(Work request) Across the records below, how many lines contain the string "along"? Give the number by itself.

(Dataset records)
□ □ □ □ □ □ □

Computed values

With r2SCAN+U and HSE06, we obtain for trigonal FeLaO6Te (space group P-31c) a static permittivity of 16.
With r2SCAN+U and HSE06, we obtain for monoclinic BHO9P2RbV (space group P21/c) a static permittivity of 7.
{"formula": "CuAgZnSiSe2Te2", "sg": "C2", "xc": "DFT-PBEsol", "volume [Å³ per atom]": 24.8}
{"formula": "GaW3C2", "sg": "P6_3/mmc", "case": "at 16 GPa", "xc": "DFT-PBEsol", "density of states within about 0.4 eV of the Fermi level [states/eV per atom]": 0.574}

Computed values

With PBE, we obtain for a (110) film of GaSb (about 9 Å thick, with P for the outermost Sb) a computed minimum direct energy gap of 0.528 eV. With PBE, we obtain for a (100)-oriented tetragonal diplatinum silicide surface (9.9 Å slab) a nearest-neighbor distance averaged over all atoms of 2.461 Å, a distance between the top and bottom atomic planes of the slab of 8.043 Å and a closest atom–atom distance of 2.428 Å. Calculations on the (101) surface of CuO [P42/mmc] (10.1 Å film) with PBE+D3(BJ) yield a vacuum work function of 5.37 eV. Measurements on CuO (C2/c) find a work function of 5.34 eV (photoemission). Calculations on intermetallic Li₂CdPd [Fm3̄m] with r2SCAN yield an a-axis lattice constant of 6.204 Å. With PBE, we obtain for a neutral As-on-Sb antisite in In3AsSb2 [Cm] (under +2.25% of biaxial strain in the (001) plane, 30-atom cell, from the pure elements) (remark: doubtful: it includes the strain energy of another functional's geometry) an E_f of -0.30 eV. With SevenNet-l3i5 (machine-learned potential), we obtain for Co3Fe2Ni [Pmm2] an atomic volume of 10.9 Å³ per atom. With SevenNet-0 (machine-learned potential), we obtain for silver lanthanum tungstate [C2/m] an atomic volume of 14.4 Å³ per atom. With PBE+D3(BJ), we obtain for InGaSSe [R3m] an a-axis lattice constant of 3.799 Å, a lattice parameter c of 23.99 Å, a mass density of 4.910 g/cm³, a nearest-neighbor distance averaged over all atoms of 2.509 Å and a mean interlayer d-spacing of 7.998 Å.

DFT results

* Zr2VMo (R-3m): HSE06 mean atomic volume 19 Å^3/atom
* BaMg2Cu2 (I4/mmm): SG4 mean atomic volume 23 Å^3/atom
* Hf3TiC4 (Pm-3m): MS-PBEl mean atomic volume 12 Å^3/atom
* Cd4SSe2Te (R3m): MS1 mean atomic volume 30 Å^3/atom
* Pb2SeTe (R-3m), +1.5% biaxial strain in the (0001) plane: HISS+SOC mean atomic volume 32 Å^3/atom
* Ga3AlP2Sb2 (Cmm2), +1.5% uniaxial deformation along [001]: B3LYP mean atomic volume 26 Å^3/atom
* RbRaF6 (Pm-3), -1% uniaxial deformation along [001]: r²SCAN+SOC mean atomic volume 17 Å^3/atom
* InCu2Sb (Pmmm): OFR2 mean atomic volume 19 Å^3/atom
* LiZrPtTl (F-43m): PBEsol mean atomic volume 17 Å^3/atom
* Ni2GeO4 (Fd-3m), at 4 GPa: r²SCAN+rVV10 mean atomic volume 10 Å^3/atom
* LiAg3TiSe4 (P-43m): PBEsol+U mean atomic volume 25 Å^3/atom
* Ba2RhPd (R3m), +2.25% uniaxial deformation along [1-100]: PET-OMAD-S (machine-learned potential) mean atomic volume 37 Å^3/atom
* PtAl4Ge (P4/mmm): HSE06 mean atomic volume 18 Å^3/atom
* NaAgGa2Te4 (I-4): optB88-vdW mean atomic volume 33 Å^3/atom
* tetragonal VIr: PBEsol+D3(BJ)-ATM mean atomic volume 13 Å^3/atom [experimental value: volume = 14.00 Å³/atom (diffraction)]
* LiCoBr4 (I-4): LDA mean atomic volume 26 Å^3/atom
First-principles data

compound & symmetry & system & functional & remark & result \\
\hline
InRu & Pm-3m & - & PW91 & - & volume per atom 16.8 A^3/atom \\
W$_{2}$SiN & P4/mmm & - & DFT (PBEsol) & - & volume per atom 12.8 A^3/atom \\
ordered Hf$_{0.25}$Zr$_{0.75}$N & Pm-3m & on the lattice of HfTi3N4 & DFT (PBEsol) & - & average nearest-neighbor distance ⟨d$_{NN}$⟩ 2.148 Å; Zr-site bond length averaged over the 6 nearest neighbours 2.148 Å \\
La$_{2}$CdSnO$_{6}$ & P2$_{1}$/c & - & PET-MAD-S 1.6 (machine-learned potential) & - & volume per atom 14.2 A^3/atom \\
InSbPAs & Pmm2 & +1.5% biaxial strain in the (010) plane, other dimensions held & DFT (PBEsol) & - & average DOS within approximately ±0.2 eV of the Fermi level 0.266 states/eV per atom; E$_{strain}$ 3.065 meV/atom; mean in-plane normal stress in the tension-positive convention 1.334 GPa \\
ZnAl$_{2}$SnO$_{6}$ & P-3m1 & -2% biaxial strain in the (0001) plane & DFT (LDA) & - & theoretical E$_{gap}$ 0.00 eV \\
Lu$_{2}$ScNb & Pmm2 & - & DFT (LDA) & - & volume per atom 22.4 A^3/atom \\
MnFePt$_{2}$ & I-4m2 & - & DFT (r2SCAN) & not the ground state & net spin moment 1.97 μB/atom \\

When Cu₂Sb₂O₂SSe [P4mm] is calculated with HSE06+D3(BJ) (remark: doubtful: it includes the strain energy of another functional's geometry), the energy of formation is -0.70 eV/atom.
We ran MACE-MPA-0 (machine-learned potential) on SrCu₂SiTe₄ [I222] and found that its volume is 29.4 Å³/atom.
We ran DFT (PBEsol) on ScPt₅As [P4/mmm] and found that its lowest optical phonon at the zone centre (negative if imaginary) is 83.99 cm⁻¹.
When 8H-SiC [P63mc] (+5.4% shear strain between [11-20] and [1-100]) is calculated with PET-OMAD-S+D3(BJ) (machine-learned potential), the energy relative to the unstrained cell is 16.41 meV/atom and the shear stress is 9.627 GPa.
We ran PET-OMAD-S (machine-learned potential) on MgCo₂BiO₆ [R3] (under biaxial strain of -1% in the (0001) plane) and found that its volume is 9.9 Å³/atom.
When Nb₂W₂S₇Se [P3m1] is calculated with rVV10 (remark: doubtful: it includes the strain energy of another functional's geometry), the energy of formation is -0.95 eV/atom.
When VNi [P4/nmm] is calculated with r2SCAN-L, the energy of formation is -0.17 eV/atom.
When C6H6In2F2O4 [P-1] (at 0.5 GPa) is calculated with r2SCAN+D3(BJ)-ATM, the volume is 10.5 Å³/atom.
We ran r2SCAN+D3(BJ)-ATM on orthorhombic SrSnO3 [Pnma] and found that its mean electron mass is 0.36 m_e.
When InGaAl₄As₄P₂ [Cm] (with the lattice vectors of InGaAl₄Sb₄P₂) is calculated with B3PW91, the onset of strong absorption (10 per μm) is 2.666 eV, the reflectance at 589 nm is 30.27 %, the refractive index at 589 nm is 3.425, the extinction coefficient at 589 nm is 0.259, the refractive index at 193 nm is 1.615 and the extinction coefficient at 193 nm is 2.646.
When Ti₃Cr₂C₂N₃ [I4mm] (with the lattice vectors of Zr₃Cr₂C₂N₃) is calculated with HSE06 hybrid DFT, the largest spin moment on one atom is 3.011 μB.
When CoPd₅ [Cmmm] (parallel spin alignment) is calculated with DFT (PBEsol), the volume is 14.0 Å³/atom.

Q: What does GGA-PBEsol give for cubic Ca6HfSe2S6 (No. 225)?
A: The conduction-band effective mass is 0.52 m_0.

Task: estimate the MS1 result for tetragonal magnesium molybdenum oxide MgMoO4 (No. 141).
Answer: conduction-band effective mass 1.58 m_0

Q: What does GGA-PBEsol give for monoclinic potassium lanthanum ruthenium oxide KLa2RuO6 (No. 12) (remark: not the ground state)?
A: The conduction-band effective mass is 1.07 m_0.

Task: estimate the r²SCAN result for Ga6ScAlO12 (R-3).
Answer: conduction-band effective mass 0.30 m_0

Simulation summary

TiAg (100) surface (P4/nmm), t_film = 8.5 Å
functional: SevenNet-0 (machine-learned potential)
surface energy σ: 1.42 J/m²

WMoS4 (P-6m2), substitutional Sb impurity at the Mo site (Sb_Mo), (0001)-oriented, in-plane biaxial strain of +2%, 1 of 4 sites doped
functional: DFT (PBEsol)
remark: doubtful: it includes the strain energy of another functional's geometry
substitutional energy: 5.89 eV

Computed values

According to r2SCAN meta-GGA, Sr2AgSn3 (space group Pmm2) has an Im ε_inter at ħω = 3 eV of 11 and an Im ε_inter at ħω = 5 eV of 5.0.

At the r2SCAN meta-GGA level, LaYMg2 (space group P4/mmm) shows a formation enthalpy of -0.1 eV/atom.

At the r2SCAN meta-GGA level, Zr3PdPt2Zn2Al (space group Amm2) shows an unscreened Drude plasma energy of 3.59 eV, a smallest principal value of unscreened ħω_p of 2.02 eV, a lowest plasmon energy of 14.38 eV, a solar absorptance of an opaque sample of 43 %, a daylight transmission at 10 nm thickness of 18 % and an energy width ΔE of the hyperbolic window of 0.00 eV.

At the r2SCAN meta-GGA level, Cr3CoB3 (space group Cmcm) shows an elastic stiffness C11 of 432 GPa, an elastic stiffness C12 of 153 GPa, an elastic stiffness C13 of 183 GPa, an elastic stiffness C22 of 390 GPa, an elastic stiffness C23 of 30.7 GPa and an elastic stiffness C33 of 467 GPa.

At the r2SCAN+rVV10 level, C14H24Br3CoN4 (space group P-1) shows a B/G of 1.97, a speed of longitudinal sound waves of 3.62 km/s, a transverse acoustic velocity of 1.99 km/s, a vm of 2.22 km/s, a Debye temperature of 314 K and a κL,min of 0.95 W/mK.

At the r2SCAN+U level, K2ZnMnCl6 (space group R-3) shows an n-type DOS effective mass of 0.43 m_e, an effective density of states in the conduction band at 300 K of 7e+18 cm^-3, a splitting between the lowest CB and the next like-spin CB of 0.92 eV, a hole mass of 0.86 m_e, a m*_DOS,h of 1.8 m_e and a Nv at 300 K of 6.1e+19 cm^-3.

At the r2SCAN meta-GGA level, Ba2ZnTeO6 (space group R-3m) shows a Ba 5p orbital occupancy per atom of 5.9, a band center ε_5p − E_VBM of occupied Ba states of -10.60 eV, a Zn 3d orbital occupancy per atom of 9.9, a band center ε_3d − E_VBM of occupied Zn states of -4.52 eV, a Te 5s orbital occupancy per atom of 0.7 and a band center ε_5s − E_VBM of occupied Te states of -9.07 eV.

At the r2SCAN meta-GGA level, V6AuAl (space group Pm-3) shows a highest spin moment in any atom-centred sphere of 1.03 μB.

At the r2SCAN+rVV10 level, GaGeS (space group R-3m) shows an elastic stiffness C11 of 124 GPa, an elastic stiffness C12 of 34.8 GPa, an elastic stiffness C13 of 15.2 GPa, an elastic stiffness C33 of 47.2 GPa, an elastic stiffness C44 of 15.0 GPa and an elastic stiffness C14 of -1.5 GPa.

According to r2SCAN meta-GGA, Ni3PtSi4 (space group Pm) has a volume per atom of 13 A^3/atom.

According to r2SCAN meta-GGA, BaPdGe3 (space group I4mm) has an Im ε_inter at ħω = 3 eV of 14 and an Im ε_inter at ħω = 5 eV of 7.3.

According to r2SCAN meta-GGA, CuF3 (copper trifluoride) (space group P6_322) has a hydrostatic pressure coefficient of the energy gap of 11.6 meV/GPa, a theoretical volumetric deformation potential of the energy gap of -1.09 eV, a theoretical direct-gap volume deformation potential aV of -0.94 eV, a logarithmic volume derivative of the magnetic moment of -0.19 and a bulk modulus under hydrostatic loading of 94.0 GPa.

□ □ □ □ □ □ □

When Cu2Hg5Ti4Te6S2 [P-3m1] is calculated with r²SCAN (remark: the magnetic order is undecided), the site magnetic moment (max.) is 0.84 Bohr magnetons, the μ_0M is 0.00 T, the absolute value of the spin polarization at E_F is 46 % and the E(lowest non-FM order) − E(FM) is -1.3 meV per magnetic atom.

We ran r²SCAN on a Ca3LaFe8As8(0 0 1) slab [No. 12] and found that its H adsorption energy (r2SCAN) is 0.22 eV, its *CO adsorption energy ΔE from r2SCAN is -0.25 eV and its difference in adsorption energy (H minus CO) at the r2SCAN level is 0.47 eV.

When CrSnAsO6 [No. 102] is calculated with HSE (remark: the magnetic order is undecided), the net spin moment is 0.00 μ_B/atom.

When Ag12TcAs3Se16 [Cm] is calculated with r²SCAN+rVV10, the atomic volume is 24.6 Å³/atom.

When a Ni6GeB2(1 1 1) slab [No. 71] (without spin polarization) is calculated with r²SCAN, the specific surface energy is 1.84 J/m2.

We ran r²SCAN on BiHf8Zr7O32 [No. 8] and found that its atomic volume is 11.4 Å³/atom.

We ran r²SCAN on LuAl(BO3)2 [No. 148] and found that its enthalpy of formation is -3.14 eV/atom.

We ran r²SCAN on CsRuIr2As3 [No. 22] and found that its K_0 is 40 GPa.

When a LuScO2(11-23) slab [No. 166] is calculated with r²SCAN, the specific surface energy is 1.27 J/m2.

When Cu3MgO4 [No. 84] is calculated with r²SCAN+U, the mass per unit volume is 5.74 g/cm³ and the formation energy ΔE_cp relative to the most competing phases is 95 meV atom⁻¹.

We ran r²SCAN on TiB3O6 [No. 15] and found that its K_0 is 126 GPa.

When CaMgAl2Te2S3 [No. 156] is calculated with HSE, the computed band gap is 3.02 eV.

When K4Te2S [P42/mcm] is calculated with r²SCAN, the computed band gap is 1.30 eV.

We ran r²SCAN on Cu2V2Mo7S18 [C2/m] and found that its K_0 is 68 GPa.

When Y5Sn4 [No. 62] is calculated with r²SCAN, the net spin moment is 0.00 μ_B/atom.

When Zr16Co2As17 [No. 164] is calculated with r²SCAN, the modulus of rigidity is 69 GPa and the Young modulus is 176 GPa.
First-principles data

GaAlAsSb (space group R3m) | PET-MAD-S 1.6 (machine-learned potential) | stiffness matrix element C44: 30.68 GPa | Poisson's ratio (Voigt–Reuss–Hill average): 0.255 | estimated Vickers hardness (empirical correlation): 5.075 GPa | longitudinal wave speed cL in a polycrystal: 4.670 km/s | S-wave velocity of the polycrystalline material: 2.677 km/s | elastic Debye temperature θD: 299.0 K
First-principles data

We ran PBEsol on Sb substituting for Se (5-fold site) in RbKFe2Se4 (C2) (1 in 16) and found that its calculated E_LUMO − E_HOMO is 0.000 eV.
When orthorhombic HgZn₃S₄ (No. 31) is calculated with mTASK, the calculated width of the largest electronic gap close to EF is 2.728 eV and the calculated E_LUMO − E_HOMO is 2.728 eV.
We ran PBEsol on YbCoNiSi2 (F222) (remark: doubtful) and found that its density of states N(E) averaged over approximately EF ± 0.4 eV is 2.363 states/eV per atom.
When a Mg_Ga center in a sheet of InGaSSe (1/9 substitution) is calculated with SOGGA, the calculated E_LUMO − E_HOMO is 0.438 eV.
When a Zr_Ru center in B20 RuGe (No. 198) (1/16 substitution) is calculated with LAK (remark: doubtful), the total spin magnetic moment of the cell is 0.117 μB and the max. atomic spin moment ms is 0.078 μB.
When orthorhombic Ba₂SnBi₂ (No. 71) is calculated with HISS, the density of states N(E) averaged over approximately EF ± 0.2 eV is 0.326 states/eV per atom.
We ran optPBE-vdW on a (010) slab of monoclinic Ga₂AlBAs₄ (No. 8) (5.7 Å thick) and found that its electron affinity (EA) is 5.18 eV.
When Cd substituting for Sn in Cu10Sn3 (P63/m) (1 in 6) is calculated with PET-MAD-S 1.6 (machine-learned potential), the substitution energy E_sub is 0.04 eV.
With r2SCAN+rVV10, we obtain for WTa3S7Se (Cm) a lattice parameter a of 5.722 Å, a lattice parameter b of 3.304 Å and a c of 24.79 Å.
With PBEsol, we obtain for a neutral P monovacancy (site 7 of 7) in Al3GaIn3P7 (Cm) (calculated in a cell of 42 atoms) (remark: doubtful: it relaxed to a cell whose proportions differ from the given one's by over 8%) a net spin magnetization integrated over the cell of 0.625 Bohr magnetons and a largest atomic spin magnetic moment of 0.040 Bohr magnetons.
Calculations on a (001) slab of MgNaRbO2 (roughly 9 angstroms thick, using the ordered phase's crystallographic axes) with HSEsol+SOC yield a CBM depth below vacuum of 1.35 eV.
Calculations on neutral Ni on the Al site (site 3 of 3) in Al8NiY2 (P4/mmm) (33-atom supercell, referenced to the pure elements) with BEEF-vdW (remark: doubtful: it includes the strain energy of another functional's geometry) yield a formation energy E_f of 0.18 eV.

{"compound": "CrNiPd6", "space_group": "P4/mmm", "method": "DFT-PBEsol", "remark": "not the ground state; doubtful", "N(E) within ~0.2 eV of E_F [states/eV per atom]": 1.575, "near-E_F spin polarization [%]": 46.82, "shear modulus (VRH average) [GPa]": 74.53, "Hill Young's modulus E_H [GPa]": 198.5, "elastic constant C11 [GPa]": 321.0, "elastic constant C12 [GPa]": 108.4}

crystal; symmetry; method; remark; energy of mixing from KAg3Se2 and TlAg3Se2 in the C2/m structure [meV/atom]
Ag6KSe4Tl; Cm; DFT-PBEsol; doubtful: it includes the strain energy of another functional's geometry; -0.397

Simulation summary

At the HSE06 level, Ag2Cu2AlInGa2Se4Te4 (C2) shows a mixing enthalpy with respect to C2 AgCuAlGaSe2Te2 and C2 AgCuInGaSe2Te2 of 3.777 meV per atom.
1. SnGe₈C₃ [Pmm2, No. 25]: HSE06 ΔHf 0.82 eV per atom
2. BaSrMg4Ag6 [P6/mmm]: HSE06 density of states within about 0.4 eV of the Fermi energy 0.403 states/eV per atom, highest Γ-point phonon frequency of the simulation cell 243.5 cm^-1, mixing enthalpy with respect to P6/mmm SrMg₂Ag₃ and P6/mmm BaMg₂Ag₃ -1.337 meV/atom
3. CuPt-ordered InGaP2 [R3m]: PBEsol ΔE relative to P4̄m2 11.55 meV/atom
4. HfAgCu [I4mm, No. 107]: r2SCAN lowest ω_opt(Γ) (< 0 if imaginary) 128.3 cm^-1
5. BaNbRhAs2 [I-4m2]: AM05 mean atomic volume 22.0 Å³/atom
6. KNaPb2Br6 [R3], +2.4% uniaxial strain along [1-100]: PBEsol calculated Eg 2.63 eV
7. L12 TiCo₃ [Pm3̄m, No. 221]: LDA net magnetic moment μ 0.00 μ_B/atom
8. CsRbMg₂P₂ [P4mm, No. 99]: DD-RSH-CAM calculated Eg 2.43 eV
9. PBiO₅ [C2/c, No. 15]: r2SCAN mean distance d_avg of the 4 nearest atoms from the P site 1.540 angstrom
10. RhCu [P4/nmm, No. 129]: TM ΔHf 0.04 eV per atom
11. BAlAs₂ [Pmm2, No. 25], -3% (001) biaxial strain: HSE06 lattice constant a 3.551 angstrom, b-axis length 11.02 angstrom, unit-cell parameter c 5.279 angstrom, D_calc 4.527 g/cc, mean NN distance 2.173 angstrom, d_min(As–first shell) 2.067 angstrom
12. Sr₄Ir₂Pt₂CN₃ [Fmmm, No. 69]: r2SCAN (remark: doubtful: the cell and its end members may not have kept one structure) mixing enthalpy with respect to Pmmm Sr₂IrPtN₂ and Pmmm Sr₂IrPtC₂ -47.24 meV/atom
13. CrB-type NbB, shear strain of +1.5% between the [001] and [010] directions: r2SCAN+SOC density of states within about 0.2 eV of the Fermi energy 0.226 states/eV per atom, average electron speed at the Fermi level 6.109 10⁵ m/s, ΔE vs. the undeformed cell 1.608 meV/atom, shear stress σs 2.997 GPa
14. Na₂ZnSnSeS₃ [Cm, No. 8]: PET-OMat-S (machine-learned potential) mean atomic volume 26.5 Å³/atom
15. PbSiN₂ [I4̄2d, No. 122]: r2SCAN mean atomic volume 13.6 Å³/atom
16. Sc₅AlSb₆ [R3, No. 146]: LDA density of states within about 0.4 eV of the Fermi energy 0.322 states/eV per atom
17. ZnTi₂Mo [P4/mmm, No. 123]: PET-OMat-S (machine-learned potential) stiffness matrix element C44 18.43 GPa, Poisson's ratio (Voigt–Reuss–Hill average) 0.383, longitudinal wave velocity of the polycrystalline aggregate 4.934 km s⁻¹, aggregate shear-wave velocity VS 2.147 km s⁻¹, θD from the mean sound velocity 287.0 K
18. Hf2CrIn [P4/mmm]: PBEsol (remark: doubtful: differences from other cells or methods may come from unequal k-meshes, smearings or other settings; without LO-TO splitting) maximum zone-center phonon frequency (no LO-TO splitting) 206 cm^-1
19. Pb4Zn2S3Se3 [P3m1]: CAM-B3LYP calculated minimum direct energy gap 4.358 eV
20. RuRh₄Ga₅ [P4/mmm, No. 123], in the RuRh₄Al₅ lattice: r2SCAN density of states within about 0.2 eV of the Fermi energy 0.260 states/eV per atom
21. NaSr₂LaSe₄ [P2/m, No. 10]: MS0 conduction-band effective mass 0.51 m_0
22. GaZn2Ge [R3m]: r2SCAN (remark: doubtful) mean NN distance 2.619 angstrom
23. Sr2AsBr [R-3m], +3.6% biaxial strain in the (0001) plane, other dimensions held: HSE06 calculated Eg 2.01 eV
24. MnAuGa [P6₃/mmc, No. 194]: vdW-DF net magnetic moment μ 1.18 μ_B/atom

□ □ □ □ □ □ □

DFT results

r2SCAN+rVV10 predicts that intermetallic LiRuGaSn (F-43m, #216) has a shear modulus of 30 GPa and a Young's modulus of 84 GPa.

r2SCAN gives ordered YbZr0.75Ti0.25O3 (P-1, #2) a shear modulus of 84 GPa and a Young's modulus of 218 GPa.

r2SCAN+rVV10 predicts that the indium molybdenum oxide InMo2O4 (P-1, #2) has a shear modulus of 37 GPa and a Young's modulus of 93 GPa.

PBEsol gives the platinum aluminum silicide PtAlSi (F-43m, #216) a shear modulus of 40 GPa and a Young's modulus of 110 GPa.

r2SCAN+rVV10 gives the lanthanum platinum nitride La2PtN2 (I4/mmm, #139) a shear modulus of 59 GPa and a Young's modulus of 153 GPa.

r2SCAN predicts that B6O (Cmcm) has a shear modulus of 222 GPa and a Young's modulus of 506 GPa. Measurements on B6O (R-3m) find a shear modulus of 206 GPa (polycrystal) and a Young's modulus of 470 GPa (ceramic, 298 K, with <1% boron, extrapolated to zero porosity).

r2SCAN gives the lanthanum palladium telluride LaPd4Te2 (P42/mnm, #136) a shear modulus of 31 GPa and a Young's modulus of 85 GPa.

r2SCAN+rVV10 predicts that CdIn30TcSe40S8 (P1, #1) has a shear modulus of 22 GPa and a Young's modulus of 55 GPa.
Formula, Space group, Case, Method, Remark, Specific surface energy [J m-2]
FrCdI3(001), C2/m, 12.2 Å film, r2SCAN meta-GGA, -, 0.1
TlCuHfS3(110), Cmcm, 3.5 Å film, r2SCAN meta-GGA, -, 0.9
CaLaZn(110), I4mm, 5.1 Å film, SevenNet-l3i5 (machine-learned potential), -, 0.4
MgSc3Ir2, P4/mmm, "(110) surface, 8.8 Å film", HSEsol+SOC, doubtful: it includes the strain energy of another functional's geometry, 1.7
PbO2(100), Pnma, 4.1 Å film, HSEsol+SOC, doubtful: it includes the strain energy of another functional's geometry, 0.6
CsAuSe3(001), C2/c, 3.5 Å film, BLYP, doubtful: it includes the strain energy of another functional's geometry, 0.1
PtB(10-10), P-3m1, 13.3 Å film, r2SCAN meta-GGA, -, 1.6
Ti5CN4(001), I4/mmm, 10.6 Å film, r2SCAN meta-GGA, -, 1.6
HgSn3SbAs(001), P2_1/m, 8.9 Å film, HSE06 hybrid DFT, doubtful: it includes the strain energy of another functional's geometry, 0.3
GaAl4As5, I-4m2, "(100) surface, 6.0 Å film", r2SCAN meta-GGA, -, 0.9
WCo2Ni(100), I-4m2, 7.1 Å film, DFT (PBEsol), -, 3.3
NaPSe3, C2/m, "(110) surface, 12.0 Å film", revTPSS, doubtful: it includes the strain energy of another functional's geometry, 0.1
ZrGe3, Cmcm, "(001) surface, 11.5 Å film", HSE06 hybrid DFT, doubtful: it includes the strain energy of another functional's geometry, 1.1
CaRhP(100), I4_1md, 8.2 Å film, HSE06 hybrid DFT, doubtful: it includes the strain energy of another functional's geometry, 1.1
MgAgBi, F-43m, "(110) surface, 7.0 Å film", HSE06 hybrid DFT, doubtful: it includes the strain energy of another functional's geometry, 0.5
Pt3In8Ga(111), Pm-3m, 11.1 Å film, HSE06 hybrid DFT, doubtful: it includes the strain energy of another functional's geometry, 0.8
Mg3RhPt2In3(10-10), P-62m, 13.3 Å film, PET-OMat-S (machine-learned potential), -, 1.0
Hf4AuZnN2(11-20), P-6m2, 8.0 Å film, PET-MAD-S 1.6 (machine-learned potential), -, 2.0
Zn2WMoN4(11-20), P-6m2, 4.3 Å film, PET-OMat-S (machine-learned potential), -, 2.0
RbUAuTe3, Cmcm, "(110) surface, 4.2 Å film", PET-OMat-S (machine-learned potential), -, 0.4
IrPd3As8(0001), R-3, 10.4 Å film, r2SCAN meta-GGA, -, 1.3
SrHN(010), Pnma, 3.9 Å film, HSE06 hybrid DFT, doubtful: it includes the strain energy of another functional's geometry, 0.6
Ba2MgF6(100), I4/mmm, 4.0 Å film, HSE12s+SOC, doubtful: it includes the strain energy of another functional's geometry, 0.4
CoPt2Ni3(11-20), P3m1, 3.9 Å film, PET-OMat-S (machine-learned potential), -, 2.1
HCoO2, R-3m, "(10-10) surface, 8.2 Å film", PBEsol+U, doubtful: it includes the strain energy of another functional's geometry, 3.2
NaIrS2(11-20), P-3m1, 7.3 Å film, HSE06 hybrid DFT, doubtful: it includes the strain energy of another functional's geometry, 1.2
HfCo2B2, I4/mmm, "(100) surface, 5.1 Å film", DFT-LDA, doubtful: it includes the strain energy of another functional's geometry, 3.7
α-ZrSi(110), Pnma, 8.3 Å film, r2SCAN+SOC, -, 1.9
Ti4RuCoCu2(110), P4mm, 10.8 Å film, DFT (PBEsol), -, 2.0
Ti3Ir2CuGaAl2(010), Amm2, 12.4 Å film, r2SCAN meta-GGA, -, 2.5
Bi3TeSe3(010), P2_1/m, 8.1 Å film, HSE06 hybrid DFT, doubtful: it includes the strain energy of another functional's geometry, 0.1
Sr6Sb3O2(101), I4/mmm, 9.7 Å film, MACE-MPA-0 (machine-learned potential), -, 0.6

□ □ □ □ □ □ □

(Answer to this task) 4